Why are reputational crises for advisory firms difficult to address?
Responsibility for managing reputational risk often falls into a nebulous gap, with no clear ownership among risk management, communications, and other business units, for instance those handling stakeholder relationships, such as fee earners. 

This lack of defined responsibility contributes to poor situational awareness, as there is a weak understanding of the sources of reputational risk and how to effectively manage them. Furthermore, there is a tendency for firms to miss the broader external stakeholder perspective, resulting in a failure to address key concerns and expectations.

Compounding this is a low awareness of the full cost of crises. Many firms fail to grasp the extensive impact of reputational damage discussed previously. Despite these potential consequences, there is often a pervasive fear of rocking the boat – a cultural resistance to the behavioural changes necessary to effectively manage risk.

Moreover, no one likes to talk about failure. Firms are reluctant to openly discuss failure and learn from past mistakes – particularly where personal accountability has to be accepted. Without a structured review process or understanding of previous crises, organisations are unable to identify patterns, assess weaknesses, or implement corrective measures. 

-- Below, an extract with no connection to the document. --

relaxation of a molecule in the DFT code, with the learned potential PET-MAD choosing the steps (39 atoms): 65 s on 16 vCPUs (AMD EPYC).", "r²SCAN+rVV10 single point of a molecule in the DFT code, with a search for lower electronic states (39 atoms): 84 s on 16 vCPUs (AMD EPYC).", "r²SCAN+rVV10 relaxation, with the learned potential PET-MAD choosing the steps, 15 runs (152 to 217 atoms): 105 to 3,639 s each on 16 vCPUs (AMD EPYC, Intel Xeon).", "anneals by molecular dynamics, and relaxations with a learned potential, and not DFT, 7 runs (191 to 217 atoms): 81 to 309 s each on one shared H100.", "r²SCAN+rVV10 single point, with a search for lower electronic states, 13 runs (152 to 217 atoms): 1,638 to 6,338 s each on 16 vCPUs (AMD EPYC, Intel Xeon).", "r²SCAN+rVV10 held relaxation, with the learned potential PET-MAD choosing the steps, 3 runs (191 to 217 atoms): 403 to 1,297 s each on 16 vCPUs (AMD EPYC, Intel Xeon).", "r²SCAN+rVV10 search for a saddle in the DFT code, with the learned potential PET-MAD choosing the steps, 3 runs (191 to 217 atoms): 793 to 1,054 s each on 16 vCPUs (AMD EPYC, Intel Xeon).", "r²SCAN+rVV10 held relaxation, with the learned potential PET-MAD choosing the steps (217 atoms): 1,854 s on 32 vCPUs (Intel Xeon).", "r²SCAN+rVV10 single point, with a search for lower electronic states (217 atoms): 1,504 s on 32 vCPUs (Intel Xeon).", "r²SCAN+rVV10 relaxation of a molecule in the DFT code, with the learned potential PET-MAD choosing the steps (14 atoms): 24 s on 8 vCPUs (AMD EPYC).", "r²SCAN+rVV10 single point of a molecule in the DFT code, with a search for lower electronic states (14 atoms): 32 s on 8 vCPUs (AMD EPYC).", "rev-vdW-DF2 single point, with a search for lower electronic states, 12 runs (152 to 217 atoms): 873 to 3,195 s each on 16 vCPUs (AMD EPYC, Intel Xeon).", "optB88-vdW single point, with a search for lower electronic states, 12 runs (152 to 217 atoms): 807 to 2,654 s each on 16 vCPUs (AMD EPYC, Intel Xeon).", "rev-vdW-DF2 single point of a molecule in the DFT code, with a search for lower electronic states (39 atoms): 52 s on 16 vCPUs (AMD EPYC).", "optB88-vdW single point of a molecule in the DFT code, with a search for lower electronic states (39 atoms): 57 s on 16 vCPUs (Intel Xeon).", "rev-vdW-DF2 single point, with a search for lower electronic states (217 atoms): 1,340 s on 32 vCPUs (Intel Xeon).", "optB88-vdW single point, with a search for lower electronic states (217 atoms): 1,625 s on 32 vCPUs (Intel Xeon).", "rev-vdW-DF2 single point of a molecule in the DFT code, with a search for lower electronic states (14 atoms): 76 s on 8 vCPUs (Intel Xeon).", "optB88-vdW single point of a molecule in the DFT code, with a search for lower electronic states (14 atoms): 71 s on 8 vCPUs (Intel Xeon)."]}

This aversion to introspection prevents organisations from addressing underlying issues, asking difficult questions, and ultimately inhibiting the ability to learn and adapt. Breaking this cycle requires a cultural shift towards openness and accountability, and a willingness to confront challenges head-on.

Enhancing resilience 
Firms should take an active approach to crisis management, assessing where they are likely to be exposed, looking at the worst-case scenarios and undertaking readiness preparation. By following a structured approach, firms can enhance their readiness to address unforeseen challenges, such as media training, re-thinking messaging or even fundamentally re-assessing policies and procedures.

Scenario mapping and risk mitigation plans should be updated regularly, as types of events that could trigger a crisis, cultural expectations, and behaviour evolve. 

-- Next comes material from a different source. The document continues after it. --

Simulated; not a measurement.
{"formula": "La2YCu9", "space_group": "R-3m", "property": "Bader charges", "method": {"name": "r²SCAN, with Bader's analysis of the density", "program": "our DFT code", "known_error": "In our tests on over 100 crystals, our DFT code's and VASP's mean charges of an element differed by 0.01 e in the median, and by about 0.3 e at most, in perchlorates, where our DFT code's match a calculation with all the electrons."}, "notes": ["Sites are numbered by element in the order of the structure's list, and are given only where an element's atoms differ by 0.05 e or more.", "A Bader charge is not an oxidation state: in a salt it's usually smaller, and in an alloy it also counts how the atoms share the space.", "Our own script averages the atoms' charges, and gives any maximum of the density on a bond between two like atoms of a non-metal or metalloid to those atoms.", "Electrons between the atoms, as in an electride, count as an atom's unless the density has a maximum there."], "structure": {"cell": {"a": 5.156, "c": 25.536}, "sites": [["La", "6c", 0, 0, 0.1423], ["Y", "3a", 0, 0, 0], ["Cu", "3b", 0, 0, 0.5], ["Cu", "6c", 0, 0, 0.3312], ["Cu", "18h", 0.1634, 0.8366, 0.4113]], "relaxed_in": "r²SCAN", "starting_structure": "a calculated one from the Alexandria database"}, "values": {"mean_charges_e": {"La": 1.11, "Y": 1.72, "Cu": -0.44}, "charges_of_unlike_sites_e": {"Cu1": -0.61, "Cu2": -0.35, "Cu3": -0.44}, "mean_basin_volumes_Å3": {"La": 21.1, "Y": 15.7, "Cu": 15.3}}, "ground_state": {"method": "r²SCAN", "program": "our DFT code", "energy_above_hull_meV_per_atom": 67, "magnetic_order": "none"}, "run_times": {"this_property": ["Our DFT code, r²SCAN single point with Bader charges (12 atoms, 500 k-points): 76 s on 4 vCPUs (Intel Xeon)."]}}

Understanding the crisis lifecycle – from pre-crisis preparation to post-crisis recovery – is critical. By fully anticipating the potential challenges ahead and having a well-defined and strategic response plan in place for each, firms can minimise crisis impact and expedite the path to recovery.

The team tasked with preparing for and managing a crisis must also function effectively. A diverse range of people with different perspectives may need to be involved, including external PR advisors who can hold up a mirror to the business. The correct person needs to be chosen to lead – which may involve difficult conversations. Not all managing partners or subject matter experts will be the right person. 

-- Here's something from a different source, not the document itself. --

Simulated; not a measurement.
{"formula": "Sr2RhZn4Ga3", "space_group": "P-4m2", "property": "plasma frequency and Fermi velocity", "method": {"name": "r²SCAN", "program": "The DFT code and BoltzTraP2 26.3.1", "known_error": "In our tests on 28 metals, its plasma frequencies missed the measured ones by 13% in the median and were mostly too high, most of all in the magnets Fe and FeSn, at 1.7 and 2.6 times the measured."}, "notes": ["BoltzTraP2 interpolated the bands from 252 irreducible k-points. The sums over the Fermi surface are at 300 K, without spin–orbit coupling. The plasma frequency is Drude's, unscreened. All electrons are taken to have one mean free path λ, which isn't calculated. Correlations that make electrons heavier are left out."], "values": {"plasma_frequency_eV": 4.64, "rms_fermi_velocity_1e5_m_per_s": 6.41, "resistivity_times_mean_free_path_1e-16_ohm_m2": 15.3, "lowest_plasma_frequency_eV": 2.33, "highest_plasma_frequency_eV": 5.44, "resistivity_times_mean_free_path_along_best_axis_1e-16_ohm_m2": 11.4, "resistivity_times_mean_free_path_along_worst_axis_1e-16_ohm_m2": 47.8}, "structure": {"cell": {"a": 4.278, "c": 10.76}, "sites": [["Sr", "2g", 0, 0.5, 0.2469], ["Rh", "1a", 0, 0, 0], ["Zn", "1c", 0.5, 0.5, 0.5], ["Zn", "1d", 0, 0, 0.5], ["Zn", "2g", 0, 0.5, 0.873], ["Ga", "1b", 0.5, 0.5, 0], ["Ga", "2g", 0, 0.5, 0.6329]], "relaxed_in": "r²SCAN", "starting_structure": "a calculated one from the Alexandria database"}, "ground_state": {"method": "r²SCAN", "program": "dft", "energy_above_hull_meV_per_atom": 88, "magnetic_order": "none"}, "notes_on_the_results": {"notes": ["The plasma frequency is 5.44 eV in the ab plane and 2.33 along c, with a root mean square of 4.64. On their own k-mesh, these sums have 0.39 states per eV and atom at the Fermi level.", "The resistivity times λ is 11.4 × 10⁻¹⁶ Ω m² in the ab plane and 47.8 along c, with a harmonic mean of 15.3."]}, "run_times": {"this_property": ["r²SCAN single point with band energies (10 atoms, 256 k-points, bands at 50 k-points): 35 s on 4 vCPUs (Intel Xeon).", "r²SCAN single point with band energies, 4 runs (10 atoms, 256 k-points): from 22 s (bands at 112 k-points) to 73 s (bands at 320 k-points) on 16 vCPUs (Intel Xeon), summing to 2.7 min.", "BoltzTraP2, band interpolation and Boltzmann transport, 3 runs (10 atoms, 6 bands): from 6 s (50 irreducible k-points) to 11 s (112 irreducible k-points) on 4 vCPUs, summing to 23 s.", "Together these used 47 vCPU-minutes."]}}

Bad firms are destroyed by a crisis, good firms survive them, and great firms learn from them
Navigating risk and upholding professional reputation in a disruptive landscape requires a proactive and strategic approach. By understanding the drivers of disruption, adapting to the new risk landscape, and investing in effective crisis response capabilities, advisory firms will safeguard their reputations and thrive in an ever-changing world.